The deceased uncle of the brothers left them the house--which happens to share
the island with an abandoned research facility that conducted experiments on
dogs. (Gee, thanks, Unc! Love ya, too!) Before you can say Cujo, the pack of
wild-eyed canines attack our noble, if dim-witted, bunch of college students.

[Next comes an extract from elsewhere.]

Calculated properties

Calculations on WCu5 (space group R32) (on the lattice of WPt5) with TASK (remark: doubtful: the cells may be in different spin or electronic states, so their differences needn't come from the stated change) yield a density of electronic states g(E) within roughly 0.2 eV on either side of the Fermi level of 0.559 states/eV per atom. Calculations on orthorhombic Nb2TiMo3 (space group Cmm2) with HSE06 hybrid DFT yield a density of electronic states g(E) within roughly 0.2 eV on either side of the Fermi level of 0.795 states/eV per atom. With DFT (PBEsol), we obtain for Pt3Al (space group Fm-3m) a density of electronic states g(E) within roughly 0.2 eV on either side of the Fermi level of 0.576 states/eV per atom and an average electron speed at the Fermi level of 4.246 10⁵ m/s. With r2SCAN meta-GGA, we obtain for TaRuCo (space group P63/mmc) (-1.5% uniaxial strain along [0001]) a density of electronic states g(E) within roughly 0.2 eV on either side of the Fermi level of 0.593 states/eV per atom, an energy relative to the unstrained structure of 3.945 meV atom⁻¹ and a uniaxial stress σ (positive in tension) of -6.250 GPa. With DFT-LDA, we obtain for SrPb4 (space group I4/mmm) a density of electronic states g(E) within roughly 0.2 eV on either side of the Fermi level of 0.408 states/eV per atom. With HSE06 hybrid DFT, we obtain for hexagonal NbPtSi (space group P63mc) (on the lattice of HfPtSi) a density of electronic states g(E) within roughly 0.2 eV on either side of the Fermi level of 0.793 states/eV per atom. With DFT (PBEsol), we obtain for orthorhombic MgScPt (space group Cmcm) a density of electronic states g(E) within roughly 0.2 eV on either side of the Fermi level of 0.641 states/eV per atom, a G_Hill of 42.37 GPa, a Hill-averaged Young's modulus of 112.2 GPa, a Poisson's ratio (Hill) of 0.324, a v_L (polycrystal) of 4.504 km s⁻¹ and a S-wave velocity of the polycrystalline material of 2.300 km s⁻¹. Calculations on RuN2 (space group Pnnm) (at 6 GPa) with optB88-vdW yield a density of electronic states g(E) within roughly 0.2 eV on either side of the Fermi level of 0.415 states/eV per atom. Calculations on hexagonal V2InN (space group P63/mmc) with rev-vdW-DF2 yield a density of electronic states g(E) within roughly 0.2 eV on either side of the Fermi level of 0.805 states/eV per atom. Calculations on tetragonal Hf2TaAl (space group P4/mmm) with rev-vdW-DF2 yield a density of electronic states g(E) within roughly 0.2 eV on either side of the Fermi level of 1.109 states/eV per atom and an average electron speed at the Fermi level of 2.819 10⁵ m/s. Calculations on orthorhombic CaZnSi (space group Imma) (on the lattice of CaAlSi) with r2SCAN meta-GGA yield a density of electronic states g(E) within roughly 0.2 eV on either side of the Fermi level of 0.327 states/eV per atom, a Drude plasma energy ħω_p averaged over directions of 5.331 eV and a bulk resistivity × MFP, directional mean of 14.94 10⁻¹⁶ Ω m². Calculations on orthorhombic Ba2Au2In (space group Immm) with HSEsol yield a density of electronic states g(E) within roughly 0.2 eV on either side of the Fermi level of 0.587 states/eV per atom. Calculations on orthorhombic HfNb2Mo3 (space group Cmmm) with DFT (PBEsol) yield a density of electronic states g(E) within roughly 0.2 eV on either side of the Fermi level of 0.980 states/eV per atom, a G_Hill of 56.56 GPa, a Hill-averaged Young's modulus of 155.7 GPa, a Poisson's ratio (Hill) of 0.376, a v_L (polycrystal) of 5.135 km s⁻¹ and a S-wave velocity of the polycrystalline material of 2.288 km s⁻¹. With r2SCAN+D3(BJ)+SOC, we obtain for Al3SbTe2 (space group Immm) a density of electronic states g(E) within roughly 0.2 eV on either side of the Fermi level of 0.274 states/eV per atom. With LDA+U, we obtain for cubic Ti3TaO (space group Pm-3m) a density of electronic states g(E) within roughly 0.2 eV on either side of the Fermi level of 0.474 states/eV per atom. Calculations on tetragonal Ag2CoSiO4 (space group I-42m) with r2SCAN meta-GGA yield a density of electronic states g(E) within roughly 0.2 eV on either side of the Fermi level of 0.091 states/eV per atom, a degree of spin polarisation around E_F of -87.81 % and a maximum local spin moment of 2.551 μB.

The dogs even seize control of the dock and manage, somehow, to cut the seaplane
loose from its moorings. These mutts are so smart that I was expecting them to
start up the plane and use it in a strafing run on the house. But they still
manage to cut the power to the abode, which causes one of the twits to get
killed when he dumbly checks the fuse box all by himself in the basement, so the
dogs are batting a thousand already.
As I’ve stated before, I rented this dog (there, I’ve finally said it, and I’m
glad!) simply because of the presence of Michelle Rodriguez, who’s always
watchable no matter what tripe she’s in. But if I thought Rodriguez’s mere
presence would be enough to elevate this stinker, I was barking up the wrong tree
(hey, the dog puns have already been unleashed, so I’m running with them). Dog
lovers will hate this movie, as many pooches get sent to that big dog house in
the sky in various and sundry ways. But dog haters--as well as cats--might enjoy
seeing that sort of thing. There’s no commentary, but the DVD does have a decent
"making of" documentary. The Breed isn’t even a "so bad it’s good" movie. It’s
just so lame that you wish it had never left the dog pound.